You may want to try the retrieval (re trie val) tree, as known as the TRIE. Some refer to this as a Radix Tree.
The idea is to create tree node structures that contain branches for every character your data field can possibly contain.
Let's use a simple case, a numeric field. Obviously, the character range is 0-9. Each tree node would contain ten(10) branches. Let's take the worst case for a 4 byte unsigned integer, 2^32 - 1, which is 4294967295. What is its length? Just compute the length by take the integer of the log base 10 of 4294967295 and adding 1.
mysql> select floor(log10(power(2,32)) + 1);
+-------------------------------+
| floor(log10(power(2,32)) + 1) |
+-------------------------------+
| 10 |
+-------------------------------+
1 row in set (0.00 sec)
So, you would have a TRIE with a maximum height of 10. Starting at the root of the TRIE, if you have the number 4294967295, you traverse branches 4,2,9,4,9,6,7,2,9, and 5. At each branch, you would perform an array-styled binary search.
If the branch located at that TRIE node is an exact match, you can assign a percentage to that level, and recursively walk down that branch to check for the next digit and return percentages from deeper TRIE nodes to add to the percentage you have at the currently searched TRIE node.
If the branch located at that TRIE node is NOT an exact match, you stop your recursive search there and return either 0 or some other percentage you may want to designate.
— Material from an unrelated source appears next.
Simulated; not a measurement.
{"formula": "Zr4PN2S", "space_group": "P-6m2", "property": "relaxed structure and formation energy", "method": {"name": "r²SCAN", "program": "dft", "known_error": "On compounds other than oxides and halides in our tests, it missed measured formation enthalpies by 0.06 eV per atom and volumes by 1.6% on average. Its competing phases and elements may have used any of our builds. Put on one zero, their energies agreed within 0.13 meV per atom in nine of ten, but about one magnetic run in fifty ended in another state."}, "notes": ["A learned potential took the relaxation's first steps, and DFT finished it. No distortion of lower symmetry was looked for, except any that an order of spins or orbitals brings, so the crystal may be unstable against one.", "The hull is built from a list of measured and predicted phases of these elements, in the same method. Most of those were relaxed by a learned potential and then loosely by DFT, which in a few left the potential's cell as it was.", "In our tests the cohesive energies of 22 transition metals missed by 0.4 eV per atom on average, and a compound carries its elements' errors in proportion.", "The states at the Fermi level are averaged over about 0.1 eV.", "A label such as Zr1 counts that element's sites, in the structure's order.", "Our list of phases has no other structure of this formula, so none was compared."], "structure": {"cell": {"a": 3.411, "c": 11.958}, "sites": [["Zr", "2g", 0, 0, 0.3488], ["Zr", "2h", "1/3", "2/3", 0.1489], ["P", "1a", 0, 0, 0], ["N", "2i", "2/3", "1/3", 0.2499], ["S", "1d", "1/3", "2/3", 0.5]], "relaxed_in": "r²SCAN", "before_relaxation": {"source": "a calculated one from the Open Quantum Materials Database", "space_group": "P-6m2", "cell": {"a": 3.409, "c": 12.036}, "sites": [["Zr", "2g", 0, 0, 0.3498], ["Zr", "2h", "1/3", "2/3", 0.1487], ["P", "1a", 0, 0, 0], ["N", "2i", "2/3", "1/3", 0.2501], ["S", "1d", "1/3", "2/3", 0.5]]}}, "values": {"formation_energy_eV_per_atom": -1.735, "energy_above_hull_meV_per_atom": 96, "cohesive_energy_eV_per_atom": 6.57, "band_gap_eV": 0.0, "states_at_fermi_level_per_eV_per_atom": 0.4, "unenhanced_sommerfeld_coefficient_mJ_per_K2_per_mol_of_atoms": 0.93, "density_g_per_cm3": 6.28, "volume_Å3_per_atom": 15.06, "magnetic_order": "none", "dimensions_of_bonding": 3, "is_polar": false, "nearest_neighbours_Å": {"Zr–N": 2.3, "Zr–P": 2.66, "Zr–S": 2.67}, "neighbours": {"Zr1": "3 N at 2.30 Å, 3 S at 2.67 Å and 10 Zr (3 at 3.10, 6 at 3.41 and 1 at 3.62 Å) [ZrN₃S₃ octahedron, angles 79 to 96°]", "Zr2": "3 N at 2.31 Å, 3 P at 2.66 Å and 10 Zr (3 at 3.10, 6 at 3.41 and 1 at 3.56 Å) [ZrN₃P₃ octahedron, angles 80 to 95°]", "P": "6 Zr at 2.66 Å", "N": "6 Zr (3 at 2.30 and 3 at 2.31 Å)", "S": "6 Zr at 2.67 Å"}, "lowest_mixture_of_other_formulas": [{"formula": "ZrN", "space_group": "P6_3/mmc", "share_of_atoms": 0.5, "formation_energy_eV_per_atom": -1.953, "structure_is_from": "our own calculations"}, {"formula": "ZrP", "space_group": "P6_3/mmc", "share_of_atoms": 0.25, "formation_energy_eV_per_atom": -1.557, "structure_is_from": "the Materials Project"}, {"formula": "ZrS", "space_group": "P-6m2", "share_of_atoms": 0.25, "formation_energy_eV_per_atom": -1.859, "structure_is_by_analogy": true}], "energy_above_that_mixture_meV_per_atom": 96}, "notes_on_the_results": {"notes": ["Through its 3 N and 3 S, Zr1 shares a face with 1 Zr, edges with 9 Zr, and corners with 9 Zr (Zr–N/S–Zr 137 to 179°). Through its 3 P and 3 N, Zr2 shares a face with 1 Zr, edges with 9 Zr, and corners with 9 Zr (Zr–N/P–Zr 136 to 179°).", "The formation energy is relative to ω-Zr (lower in r²SCAN than its usual form), black P (measured enthalpies usually start from red P or else from white P, which lies higher), N₂ molecules and orthorhombic S₈.", "The ZrN in the mixture lies 16 meV per atom below a measured form, which is in space group Fm-3m (COD 1538058).", "No lower state came from starting with parallel spins."]}, "run_times": {"relaxation_and_ground_state": ["The learned potential PET-MAD, first guess at the structure, which DFT may not use (8 atoms): 11 s on 4 vCPUs (AMD EPYC).", "r²SCAN single point, 5 runs (8 atoms): from 7 s (300 k-points, light settings) to 12 s (1,125 k-points) on 4 vCPUs (AMD EPYC), summing to 50 s.", "r²SCAN relaxation (8 atoms, 363 k-points, 6 steps): 15 s on 4 vCPUs (AMD EPYC).", "r²SCAN single point with band energies (8 atoms, 576 k-points, bands at 180 k-points): 22 s on 4 vCPUs (AMD EPYC).", "Together these used 6.5 vCPU-minutes."]}}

Given the sum of return values from all searched TRIE nodes, you may want to sum up the
percentages and divide that answer by the length of the string. In other words,
Pct per Node = (1 / (Number of TRIE nodes that need to be searched)) or Zero(0).
Sum(Pct) = (Number of TRIE nodes exactly matched) / (Number of TRIE nodes that need to be searched [length of the string being searched]).
Given the length of the numberic field you store, you have O(log n) due to field length. For each TRIE node, you have O(log n) for searching for the proper branch. Overall, your search should have O(log (log n)) search time.
This performance stands out ever more if the field is alphanumeric. Assuming using only ASCII, each TRIE node would have 256 branches. The height of the TRIE would depend on the length of the character field. Representing this TRIE for variable-length strings would produce TRIE nodes that would be very sparse, but quickly searchable nonetheless.
Regardless what database you use, carefuly plan the data types you will be using to represent the TRIE node. You may also want to partition the table so that strings of length n terminate in partition n. Thus, you will have O(log n) search time at each partition.
http://en.wikipedia.org/wiki/Trie
http://www.eecs.harvard.edu/~ellard/Q-97/HTML/root/node24.html
http://www.webreference.com/js/tips/000318.html
http://en.wikipedia.org/wiki/Radix_tree
Best Answer
PostgreSQL is perfectly fine for this. You got a couple of options to make this work.
First of all: PostgreSQL has a special index type for that called GIN (http://www.cybertec.at/gin-just-an-index-type/). It is perfect for full-text-search in general.
The cool thing is: In the latest version of PostgreSQL there is support for a thing called jsonb. You can put your string into a JSON document and search on EACH field in the JSON in a nice way using GIN and a couple of cool operators (see http://www.postgresql.org/docs/9.4/static/datatype-json.html). JSONB is really really fast, very powerful and it definitely kills MongoDB on the performance side. In addition to that a couple million of rows are no real big deal for PostgreSQL anyway. There is one more cool thing: PostgreSQL can do fuzzy search on strings (through Nearest-Neighbour search).